Two things here: 1) The grief he’s stuck on goes on. Much more importantly: 2) Why? I think it’s because of this business of the immortality of the artist, who leaves something of himself behind through his work. He doubts it. There’s something of rationalization about this concept of the artist being immortal, I’ve always thought. Take Shakespeare, described to me when I was introduced to his work as an undergrad as “the best writer ever to have written in English.” Probably this is true. And while knowing this in an artist’s life, that his work made a cultural contribution, even one that’s lasting and deep, death is still death. Even for Shakespeare. Though long-term relevance of the work produced in that life can make a life meaningful, and it will have a kind of “life” of its own, it still doesn’t compensate for death if a real life wasn’t lived. One’s interior perceptions, feelings, ideas, they stop here, and whether they live on in an afterlife doesn’t matter. For a person of real faith, I suppose that’s not true. That’s not Berryman here, at least not yet. For all of the agnostic doubters, they can’t know that for sure either. Life simply ends. So the young reading someone’s verse in some virtual future is not compensation enough—this is Henry’s despair. It’s a problem because that’s what he’s staked his existence on. His life has some serious problems by most conventional standards, but the work—validated by fame—is supposed to compensate. Does it? Not if you take down what this block of poems portends.

Mary Oliver has an answer:

The Summer Day
Mary Oliver 

 Who made the world?
 Who made the swan, and the black bear?
 Who made the grasshopper?
 This grasshopper, I mean—
 the one who has flung herself out of the grass,
 the one who is eating sugar out of my hand,
 who is moving her jaws back and forth instead of up and down—
 who is gazing around with her enormous and complicated eyes.
 Now she lifts her pale forearms and thoroughly washes her face
 Now she snaps her wings open, and floats away.
 I don't know exactly what a prayer is.
 I do know how to pay attention, how to fall down
 into the grass, how to kneel down in the grass,
 how to be idle and blessed, how to stroll through the fields,
 which is what I have been doing all day.
 Tell me, what else should I have done?
 Doesn't everything die at last, and too soon?
 Tell me, what is it you plan to do
 with your one wild and precious life? 

The answer to Oliver’s final question is contained in her poem: Pay attention to your life, pay attention to the world, and permit the world to fill you with wonder.

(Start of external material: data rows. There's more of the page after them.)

At the ML-HSE06 level, cubic PuB$_{12}$ [Fm$\bar{3}$m] shows a predicted energy band gap of 0.00 eV. At the ML-r2SCAN+rVV10 level, InAl6Sb7 [Fd-3m] shows a hole effective mass of 0.43 m_e. At the ML-r²SCAN level, Y2Ag3In3 [P6/mmm] shows a bulk modulus of 76 GPa. At the ML-r²SCAN level, a neutral Sn vacancy in hexagonal PrAgSn [P6$_3$mc] (tin chemical potential at its upper limit) shows a formation enthalpy of 3.15 eV. According to ML-r²SCAN, the (111) surface of Fe5Ge2B [I4/mcm] has a specific surface energy of 1.37 J m-2. According to ML-r²SCAN, hexagonal GdZn$_3$Sn$_3$Ge$_2$ [P6$_3$/mmc] has a predicted energy band gap of 0.00 eV. At the ML-r2SCAN, quasi-harmonic to first order level, tetragonal HfMoTe [P4/nmm] shows a r²SCAN orientation-averaged coefficient of linear thermal expansion at 300 K of 10.9 ppm/K. According to ML-r2SCAN+rVV10, Ar(100) with a Rh(100) overlayer (remark: this method failed a lab check) has a W$_{sep}$ of 0.20 J m-2.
According to ML-r²SCAN with HSE06's shift, a-GaGe$_{2}$Si (remark: a learned potential made the glass; this method failed a lab check) has an estimated Tauc gap of 0.87 eV.
According to ML-r2SCAN, Zr2V6Sb9 [P4/nmm] has a plasma frequency ω$_{p}$ of 2.03 eV.
At the ML-r²SCAN+rVV10 level, TcGe2PtO8 [P21] (remark: without LO-TO splitting) shows a highest optical phonon frequency at Γ of 818 cm^-1.
According to ML-r2SCAN, NRh$_{2}$ [P6$_{3}$/mmc, no. 194] (remark: without LO-TO splitting) has a highest optical phonon frequency at Γ of 540 cm^-1.
According to ML-r2SCAN, Ca$_{3}$Cu$_{2}$Sb$_{4}$Au$_{2}$ [P6$_{3}$mc, no. 186] has a plasma frequency ω$_{p}$ of 2.00 eV.
At the ML-r2SCAN level, Na$_{6}$Pa$_{3}$Cu$_{4}$Sb$_{3}$WO$_{23}$ [Fm-3m, no. 225] shows an estimated band-gap energy of 0.87 eV.
According to ML-r²SCAN+rVV10, the (10-1) surface of Cs2HgSiS4 [Pc] has an E$_{surf}$ of 0.26 J/m2.
According to ML-r²SCAN+rVV10, without spin-orbit coupling, over all directions, SnTiO$_{4}$ [P2/c, no. 13] has an electron effective mass m* of 1.63 m_0.
According to ML-r2SCAN, a-Si-Sr-O (cation ratio Si:Sr = 57:43) (remark: a learned potential made the glass) has an energy of formation (E$_{form}$) of -3.12 eV atom⁻¹.
At the ML-r2SCAN level, amorphous SiO$_{2}$/HfO$_{2}$ with a mixed-oxide dipole layer (50% Ag, 50% Y) (remark: a learned potential made the glass; this method failed a lab check; the HfO2 is largely crystalline) shows a shift in threshold voltage of -0.855 V.
At the ML-LDA level, Ga$_{5}$Zn$_{2}$Sc$_{4}$Mg$_{12}$ [P-4m2, no. 115] shows a shear modulus G of 36.1 GPa.
At the ML-r2SCAN level, Pa4PuO10 [R-3m] shows an estimated band-gap energy of 0.00 eV.
At the ML-r2SCAN level, the crystalline Ni$_{3}$Al/ZrO$_{2}$ interface (remark: a learned potential made the glass; this method failed a lab check) shows an EWF of 4.25 eV.
According to ML-RPBE, the (31-1) surface of Ni8PtB2 [C2/m] has a RPBE adsorption energy of N of -0.32 eV.
At the ML-r²SCAN with HSE06 band edges level, the Al$_\text{Mg}$ defect in MgNa$_{2}$Si$_{5}$O$_{12}$ clinopyroxene (growth conditions giving the lowest defect formation energy) (remark: further charges may be stable) shows a defect formation energy E^f for a mid-gap Fermi level of 0.19 eV.
According to ML-r2SCAN, Pt$_{6}$Ni$_{10}$In$_{4}$Y$_{3}$ [Immm, no. 71] has a shear modulus G of 59 GPa.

Estimates from a network trained on simulations for real and hypothetical materials (not calculations)

[ML-r²SCAN with hybrid band edges] a-Lu₀.₈Ti₀.₂O₀.₉₇N₀.₄₂ gate dielectric on SiGe (remark: a learned potential made the glass; this method failed a lab check): electron barrier = 1.52 eV
[ML-r2SCAN] CuSO₄ (copper(II) sulfate) in P-1, no. 2, neutral missing O atom, O-rich chemical potentials: defect formation energy = 2.27 eV
[ML-r²SCAN+rVV10 with HSE06 band edges] MoC (10-10) [P-6m2] contact on ZnCO₃ (10-14) [R-3c] (remark: this method failed a lab check): electron barrier = 2.84 eV
[an ML model of a dielectric-dependent hybrid + SOC] Ag₀.₅K₀.₅NbO₃/AgTaO₃ (substrate: PbZrO₃(001)) (remark: this method failed a lab check): hole barrier from the first layer into the second = -0.03 eV
[ML-r²SCAN+rVV10 with HSE06 band edges] monolayer α-In2Se3 (tetrahedral In down) on Hf(0001) (remark: this method failed a lab check): electron barrier = 0.55 eV
[ML-r²SCAN+rVV10] SnZn₅ in Cmmm, no. 65, (110) face: work function = 4.31 eV
[ML-r²SCAN with HSE06's shift] melt-quenched amorphous SiAlOxNy (Si:Al = 60:40, O:N = 71:29) (remark: a learned potential made the glass; this method failed a lab check): estimated Tauc gap = 5.53 eV
[ML-r²SCAN+U] CoI2O9 in P-3c1, at 300 K: isotopically pure lattice thermal conductivity = 8.3 W/(m K)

compound; symmetry; case; method; remark; result
ZnSi3Cu2; P21/m; -; ML-r²SCAN; -; formation energy from the elements 0.0 eV atom⁻¹
C2/c Y2GeO5(20-1) on P-6m2 GaSe(0001); -; -; ML-r²SCAN+rVV10 with HSE06 band edges; -; valence band step from GaSe to Y2GeO5 -2.0 eV
(100)-oriented RbP7 surface; Pbcm; from the bulk band edges; ML-r²SCAN+rVV10; -; ionization energy 4.6 eV
Te in Ti at 400 K; -; -; ML-r²SCAN; -; ΔG_seg at grain boundaries -0.5 eV
CaNb2O6; P21/c; (010) surface; ML-r²SCAN; -; ionization energy 6.9 eV
CaMg2Hf2O7; I4/mmm; temp. 300 K; ML-r²SCAN; -; isotopically pure lattice thermal conductivity 3.2 W m-1 K-1
LiLuMg2Cd4Te8; P3m1; neutral Te vacancy, Te-rich; ML-r²SCANh; -; defect formation enthalpy ΔH_f 2.7 eV
ordered Cd0.5Zn0.5Se; P-4m2; Li dopant on a Cd site (Li_Cd); ML-r²SCAN+rVV10 with HSE06 band edges; further charges may be stable; (-/0) acceptor level above the valence band 0.1 eV
(010)-oriented KBiO2 surface; C2/c; -; an ML model of the study of adsorption in HSE06+D4 (starting from r²SCAN's structures); -; HSE06-D4 adsorption energy of H2O -0.6 eV
amorphous Si58Ca17B16Mg9 oxide; -; -; ML-r²SCAN; a learned potential made the glass; static relative permittivity 5.8
K3In4Sb4; C2/m; -; ML-GGA-PBEsol; -; resistivity ρ at 300 K 116 micro-ohm cm
nickel pyroarsenate; C2/m; -; ML-r²SCAN+U; -; predicted band gap 3.4 eV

# Neural-network predictions for possibly hypothetical materials (not simulated directly)

## crystalline MoZr/a-HfO2 stack
ML-r²SCAN results
remark: a learned potential made the glass
unrelaxed work of separation: 3.47 J m⁻²

## crystalline ScVN2/a-Al2O3 stack
ML-r²SCAN results
remark: a learned potential made the glass
unrelaxed work of separation: 1.40 J m⁻²

## Ga7BN8 [Cm], Mg on Ga's site, in the growth that favours it most
ML-r²SCAN with HSE06 band edges results
remark: further charges may be stable
energy of defect formation with the Fermi level at the gap centre: 0.52 eV

## PuAuWO6 [C2/c]
ML-HSE06 results
predicted energy gap: 1.62 eV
crystal; space group; theory; remark; result
interface of Pb0.5Ca0.5TiO3 with BaTiO3 (substrate: K0.5Ag0.5NbO3(001)); -; an ML model of a dielectric-dependent hybrid+SOC; this method failed a lab check; conduction band offset (BaTiO3 relative to Ca0.5Pb0.5TiO3) -0.18 eV
a-Sm0.7N0.3O1.8/GaN gate stack; -; ML-r²SCAN with hybrid band edges; "a learned potential made the glass; this method failed a lab check; 4f levels left out"; conduction band offset (Sm0.7N0.3O1.8 relative to GaN) 1.42 eV
ordered MgTe0.6Se0.4; I-4m2; ML-r²SCAN+rVV10; -; direction-averaged phonon thermal conductivity of the isotopically pure crystal at 300 K from the Boltzmann transport equation with r2SCAN 9.8 W/(m K)
interface of La0.5Bi0.5Al0.75Sc0.25O3 with BaGe0.25Ti0.75O3 (substrate: KTa0.25Nb0.75O3(001)); -; an ML model of a dielectric-dependent hybrid+SOC; this method failed a lab check; conduction band offset (BaTi0.75Ge0.25O3 relative to La0.5Bi0.5Al0.75Sc0.25O3) -1.12 eV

This moment of wonder is what matters, and it is all that matters. Even a prayerful faith in something grand: Who really knows what that’s about? Something so common and humble as a grasshopper is what is miraculous, it leads you to all you need to know if you’ll only pay attention. For Berryman, he’s crying over Delmore Schwartz, and as I’ve figured, for himself, because the arc of their lives led to prodigious artistic production, fame, and a faith in a continued existence of life through art, but the whole damned enterprise is ringing hollow, isn’t it? Henry here is worried that they sold their lives and the fates of their souls to a figment—“the fate of the soul” is his phrase, not mine. Their lives weren’t fueled by wonder and life, they were fueled by a misplaced faith in a mistaken myth of artistic immortality, and while neither one could figure it out, on some level, Henry must know it. My hope and my expectations for The Dream Songs from the beginning has been that Berryman would lead the reader to this understanding. I don’t see it happening yet, but I’m not even halfway through. We’ll see. But this is still teaching me something, if only through a recognition of what’s absent, which is the The Now. Don’t squelch The Now in days of alcoholic oblivion, drugged stupors, and what I really do suspect is a self-inflicted madness. Pay attention instead. Wendell Berry and Mary Oliver are two voices I trust, and they have forerunners that go back millennia. But the groundwork for their immediate voice, I believe, was laid by the mistakes of the generations before them, who also, understand, have their progeny still jabbering away. There are many subtle, powerful, persuasive lies out there. But they’re lies anyway. Grasshoppers don’t lie. Pay attention. The thing about Shakespeare is that he did. His attention arrived in his work and that’s why we still produce his plays 400 years later. If Berryman didn’t pay some kind of attention, then his work will fade and crumble, like graffiti on the Berlin Wall. I’m not ready yet to say he didn’t. There may be other ways than communing with insects. We’ll see. But Berry and Oliver offer wise guidance.